▶ TEXT SECTION:
Madison accepted the natural law touching the capacity of the earth to yield, under a civilized cultivation, subsistence for a large surplus of consumers beyond those who own the soil, or other equivalent property; he realized the great lengths to which improvements in agriculture, and other labor-saving arts were tending, and measured their effect upon the production of wealth; the laws of increasing population with the increasing productivity of labor were no secret to him; he succumbed to no hallucination on the score of the freedom of our political institutions; and, finally, gauging the effect of the individual system of production, or competitive struggle for existence, he drew from these combined premises, and declared the conclusions, that the class of the propertiless in the United States would increase from generation to generation; that, from being a minority, it would eventually swell into a majority; that it would be reduced to lower and lower wages affording the bare necessities of life; and that, thus gradually sinking in the scale of happiness and well-being, the large majority of the people of this country would finally touch the point where they would be, not only without property, but without even the hope of acquiring it.[3]
It was then no immutable state of happiness, but a steady progress towards poverty that this eminent Revolutionary Father, for one, foresaw and foretold as the inevitable sequel of the forces at work under the economic system that lay at the foundation of the country. All the causes he enumerates as productive, by their combined agencies, of a majority of hopeless poor have been at work among us with an intensity beyond his forecast. The pitiable stage when the masses of the people would be, not only without property, but without even the hope of acquiring it, Madison calculated would be reached by the United States before the nation numbered a population greater than that of England or France. Our population is now double that of either; and Madison’s gloomy prophecy is, accordingly, realized by us in its deepest colors. Our property holders have become an actual, ever decreasing minority; the propertiless are today the overwhelming majority; the wages of these have declined until they afford the bare means for a pinched subsistence; chance or intrigue, cautious crime or toadying, may, but no degree of honest toil can any longer, under the prevailing system, insure property or the just rewards of their labor to the myriad wealth-producing workers with brain or brawn; the few among them, with whom the spark of hope still glimmers, hold to a straw that must soon disabuse them; with most all hope in this direction is totally extinct; starvation, plus work, is creating by the thousands the genus “tramp,” which prefers starvation minus work; and, as the certain consequence of grinding poverty and its concomitant extravagant wealth, immorality, as well as corruption, is rampant among the people, and breaks out in the government. Not, then, by reason of any degeneration, not by reason of any departure from, but closely adhering to the lines laid down by the Revolutionary Fathers, have the people reached the present shocking state against which the Nationalist movement is enlisted. The vulnerable point was the competitive system of production which the American revolution left extant. The present conditions are its logical result. [4]
On a notable occasion, John Adams, another Revolutionary Father, had uttered the sentence, that where the working poor were paid in return for their labor only as much money as would buy them the necessaries of life, their condition was identical with that of the slave, who received those necessaries at short hand; the former might be called “freemen”, the latter “slaves,” but the difference was imaginary only. Madison grasped the bearing of this profound thought in all its fullness. As his own reasoning revealed to him the eventual destitution of the masses, the conclusion was self-evident that their condition would become virtually that of slavery. A minority of slaves might be kept under; but a large majority—and that made up of the races to which the world owes its progress,—Madison realized would not long submit to the galling yoke. Accordingly, he descried in the not distant future a serious confllct between the class with and the class without property; the fated collapse of the system of suffrage he had helped to rear; and, consequently, the distinct outlines of a grave
national problem.

▶ WHAT YOU NEED TO DO:
Check each statement against the text on Madison's forecast. Answer yes if it agrees or no if it does not, and quote the deciding words exactly.
1. Madison declared that the class of the propertiless in the United States would shrink over the generations.
2. The population of the United States is now twice that of England or France.
3. The American revolution did away with the competitive system of production.

▶ AVAILABLE DATA:

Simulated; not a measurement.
{"formula": "KLiPaTe3", "space_group": "Cmcm", "property": "relaxed structure and formation energy", "method": {"name": "r²SCAN+rVV10", "program": "dft", "known_error": "On compounds of Pa to Cm in our tests, with or without rVV10, it missed over 50 measured formation enthalpies by 0.07 to 0.08 eV per atom and 147 volumes by 2.2% on average. Its competing phases and elements may have used any of our builds. Put on one zero, their energies agreed within 0.13 meV per atom in nine of ten, but about one magnetic run in fifty ended in another state."}, "notes": ["A learned potential took the relaxation's first steps, and DFT finished it. No distortion of lower symmetry was looked for, except any that an order of spins or orbitals brings, so the crystal may be unstable against one.", "The values with spin–orbit coupling rest on a further run, with no atom moved and the spins started along c. All the others leave it out. With Pa to Cm we haven't tested the coupling's effect on the formation energy against measurement, and it can differ much between functionals and between programs.", "The hull is built from a list of measured and predicted phases of these elements, in the same method. Most of those were relaxed by a learned potential and then loosely by DFT, which in a few left the potential's cell as it was.", "In our tests the cohesive energies of Th to Cm missed by up to 1 eV per atom.", "A label such as Te1 counts that element's sites, in the structure's order.", "The formation energy is relative to bcc K, bcc Li, tetragonal Pa and trigonal Te.", "Our list of phases has no other structure of this formula, so none was compared.", "Few compounds of Pa have been made, so a missing competing phase is likelier than usual.", "A partly filled 5f shell has several states in r²SCAN, and a calculation can end in one that is up to 0.1 eV per atom above the lowest, with another gap and another ranking of the magnetic orders.", "The moments on protactinium are the spins alone, without the orbital moment, which opposes the spin and is usually as large or larger. The real moments on protactinium, and their order, may be quite different, or they may vanish.", "Protactinium has no stable isotope, so this crystal is radioactive.", "Its gap is called direct or indirect in the zone of the magnetic cell, which is twice as large as the crystal's primitive cell and folds its bands.", "With moments on an open 5f shell, the gap in r²SCAN+rVV10 was typically one to two thirds of HSE06's in our tests, both without spin–orbit coupling, which may narrow them.", "With spin–orbit coupling a gap in r²SCAN+rVV10 is usually too narrow, so it needn't be nearer the real one than the gap without.", "r²SCAN+rVV10 can choose the wrong magnetic order, or give one to a crystal that really has none."], "caution": "Some of these results are doubtful; see the notes after them.", "values": {"formation_energy_eV_per_atom": -1.205, "energy_above_hull_meV_per_atom": 0, "cohesive_energy_eV_per_atom": 4.02, "band_gap_eV": 0.85, "gap_is_direct": true, "least_direct_gap_eV": 0.85, "density_g_per_cm3": 5.5, "volume_Å3_per_atom": 33.23, "magnetic_order": "antiferromagnetic", "kind_of_order_is_decided_in_this_method": true, "net_moment_μB_per_formula_unit": 0.0, "formation_energy_with_spin_orbit_eV_per_atom": -1.2, "band_gap_with_spin_orbit_eV": 0.7, "dimensions_of_bonding": 3, "is_polar": false, "nearest_neighbours_Å": {"Li–Te": 2.73, "Pa–Te": 3.1, "K–Te": 3.52}, "neighbours": {"K": "8 Te (2 at 3.52, 4 at 3.68 and 2 at 3.96 Å)", "Li": "4 Te at 2.73 Å [LiTe₄ tetrahedron]", "Pa": "6 Te at 3.10 Å [PaTe₆ octahedron, angles 86 to 94°]", "Te1": "2 Li at 2.73 Å (111° apart), 2 Pa at 3.10 Å and 2 K at 3.52 Å", "Te2": "1 Li at 2.73 Å, 2 Pa at 3.10 Å and 3 K (2 at 3.68 and 1 at 3.96 Å)"}, "shortest_distances_of_other_pairs_Å": {"Li–Pa": 3.74, "K–Li": 3.99}, "lowest_mixture_of_other_formulas": [{"formula": "K2Li2PaTe4", "space_group": "C2/m", "share_of_atoms": 0.75, "formation_energy_eV_per_atom": -1.245, "structure_is_from": "Alexandria"}, {"formula": "PaTe2", "space_group": "Immm", "share_of_atoms": 0.25, "formation_energy_eV_per_atom": -1.044, "structure_is_by_analogy": true}], "energy_above_that_mixture_meV_per_atom": -10}, "structure": {"cell": {"a": 4.519, "b": 15.051, "c": 11.725}, "sites": [["K", "4c", 0, 0.2527, 0.25], ["Li", "4c", 0, 0.5343, 0.25], ["Pa", "4a", 0, 0, 0], ["Te", "4c", 0, 0.932, 0.25], ["Te", "8f", 0, 0.366, 0.5551]], "relaxed_in": "r²SCAN+rVV10", "before_relaxation": {"source": "a calculated one from the Open Quantum Materials Database", "space_group": "Cmcm", "cell": {"a": 4.526, "b": 15.471, "c": 11.705}, "sites": [["K", "4c", 0, 0.2525, 0.25], ["Li", "4c", 0, 0.5327, 0.25], ["Pa", "4a", 0, 0, 0], ["Te", "4c", 0, 0.9324, 0.25], ["Te", "8f", 0, 0.3693, 0.5542]]}}, "notes_on_the_results": {"notes": ["Through its 4 Te, Li shares edges with 4 Pa, and corners with 2 Li (Li–Te–Li 111°). Through its 6 Te, Pa shares edges with 4 Li and 2 Pa, and corners with 2 Pa (Pa–Te–Pa 142°). That count leaves out K.", "Spin–orbit coupling changes the gap by at most a third, and on average narrows the direct gaps by under a third of the least one, so the bands are taken not to be inverted by it. Its band edges weren't searched for again with spin–orbit coupling, so its gap with that may be too wide."]}, "run_times": {"relaxation_and_ground_state": ["The learned potential PET-MAD, first guess at the structure, which DFT may not use (12 atoms): 14 s on 4 vCPUs (Intel Xeon).", "r²SCAN+rVV10 single point, 2 runs (12 atoms): 24 s (108 k-points, light settings) and 35 s (24 k-points, spin-polarised) on 4 vCPUs (Intel Xeon).", "r²SCAN+rVV10 single point, 11 runs (24 atoms, spin-polarised): from 18 s (72 k-points, light settings) to 75 s (90 k-points, light settings) on 16 vCPUs, summing to 7.5 min.", "r²SCAN+rVV10 relaxation (12 atoms, 120 k-points, spin-polarised, 6 steps): 1.9 min on 16 vCPUs (AMD EPYC).", "r²SCAN+rVV10 single point, 8 runs (spin-polarised): from 30 s (12 atoms, 108 k-points, light settings) to 2.7 min (12 atoms, 288 k-points) on 16 vCPUs (Intel Xeon), summing to 10 min.", "r²SCAN+rVV10 relaxation (24 atoms, 24 k-points, spin-polarised, 5 steps): 20 s on 16 vCPUs (AMD EPYC).", "r²SCAN+rVV10 single point with band energies, 3 runs (24 atoms, spin-polarised): from 18 s (20 k-points, bands at 15 k-points) to 62 s (48 k-points, bands at 38 k-points) on 16 vCPUs, summing to 2.2 min.", "r²SCAN+rVV10+SOC single point with band energies (24 atoms, 20 k-points, bands at 15 k-points): 96 s on 16 vCPUs (AMD EPYC).", "Together these used 6.4 vCPU-hours."]}}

▶ RESPONSE AREA:
1. No: "the class of the propertiless in the United States would increase from generation to generation"
2. Yes: "Our population is now double that of either"
3. No: "the competitive system of production which the American revolution left extant"